Free the Darkness
King’s Dark Tidings, Book 1
Author: Kel Kade
Narrator: Nick Podehl
Score: 3.75
Books like this: Six of Crows, Night Angle, The Dagger and the Coin
Length: 16hrs 34min
Published: 30/08/2016
Personal Score: 3.75 star
Professional Score: 4.0 star
TLDR: A sheltered uber-assassin is let slip of his leash and released to seek his destiny. This book might be a little tropey at times, but it more than makes up for it in satisfaction.
Free the Darkness was another book I had no idea about save for the sky-high Audible rating, and 30 minutes in I thought I’d picked a dud. Initially the story seemed very predictable. A few premises were laid out and thing proceeded just as I expected. Never a good sign for me. I want surprise from the books I listen to, but after a couple hundred fantasy novels, you think you’ve seen it all. Still, I carried on with Free the Darkness, and oooo boy, was that the right choice.
It’s hard to explain. There was something about this book that I didn’t want to like, and for the life of me I can’t put my finger on it. For starters, the characters seemed hollow or so clichéd that I quickly began losing faith. It just wasn’t pulling me in. But then things got interesting. Very interesting. The main character, Rezkin, is OP as all hell, brilliant at just about everything he turns his hands to. Again, this would usually put me off the character, but Rez doesn’t hold back… like, at all. He isn’t a good guy, and he doesn’t spare a second thought for going all Liam Neeson with his particular set of skills to methodically and logically slice up anyone that stands in his path. Everything is perfectly timed and perfectly played, and if it weren’t the most satisfying thing I’ve listened too in a long time, then the whole book would have been just ten shades of ‘meh’. But it was satisfying. Incredibly satisfying. To the point that when Rez gets into the swing of things, I could not stop listening. I found myself pining for an end of the sections of his ‘upstanding citizen’ persona just to get another glimpse at the total and utter badass Rez intermittently becomes.

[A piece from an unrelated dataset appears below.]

CNH2/Co(0001) / rev-vdW-DF2 / d_min(C–Co), adsorbate C to surface Co 1.86 Å / C-N bond length of the adsorbed species 1.35 Å / N-H bond length of the adsorbed species 1.02 Å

It’s the practicality and logic with which Rez carries out every action that gets me. It’s the exact same way my brain works, and also the biggest pet peeve I have with goody-goody heroes. So many times I’ve been left gaping as the hero spares the villain because it’s the morally right thing to do, even knowing that if the villain gets the slightest advantage once more that it could, and often does, result in the slaughter of countless innocents. It hate it when that happens. It makes me hate protagonist more than any other trait. Thankfully, this is not something Rezkin suffers from. If some poor sod needs to be humiliated first and then gutted like a fish before his or her subordinates because ruling through fear will save far more lives than showing mercy, then you can bet your black-leather boots that Rezkin is going to crack out the filleting knife. Rezkin has been raised as an emotionless killing-machine, and he damned well acts like it, always with a higher goal in mind though. In my opinion, this doesn’t just make him one of my favourite assassins I’ve ever come across in a book but one of my favourite characters ever.
Now, onto a fairly major issue that I had with the book that survived Reskin’s massacre of my dislikes. Simply put, the book just ends. No big build up. No dramatic climax. The book just up and finishes at the end of what I though was just another chapter. I couldn’t believe it myself and had to double check that I’d downloaded all the files correctly. On a hunch I have as someone trying to get their own novel published, I think I can guess what happened. Likely the publishers told Kel Kade that this first book in the series was too long and that it needed to be split in two. It’s entirely understandable and by god it worked, seeing as I immediately went to download Book 2 after realising that, yes, that was in fact the end of the novel. Still, is a little more of a climax too much to as for?
Overall, an oddly paced book with stretches of so-so prose that are perfectly punctuated with incredibly awesome action and content. The supporting characters, the woman in particular, do often feel kind of empty and predictable, but the intermittent badassery of Rezkin’s darker side more than keeps the novel not just afloat but paddling on at full-steam. This book is well worth a listen, but only if you download Book 2 as well so you can jump straight in. Because of the flat ending, I’m not rating it as highly as some other reviewers, but that’s just for Book 1. Book 2, Reign of Madness, is another story altogether.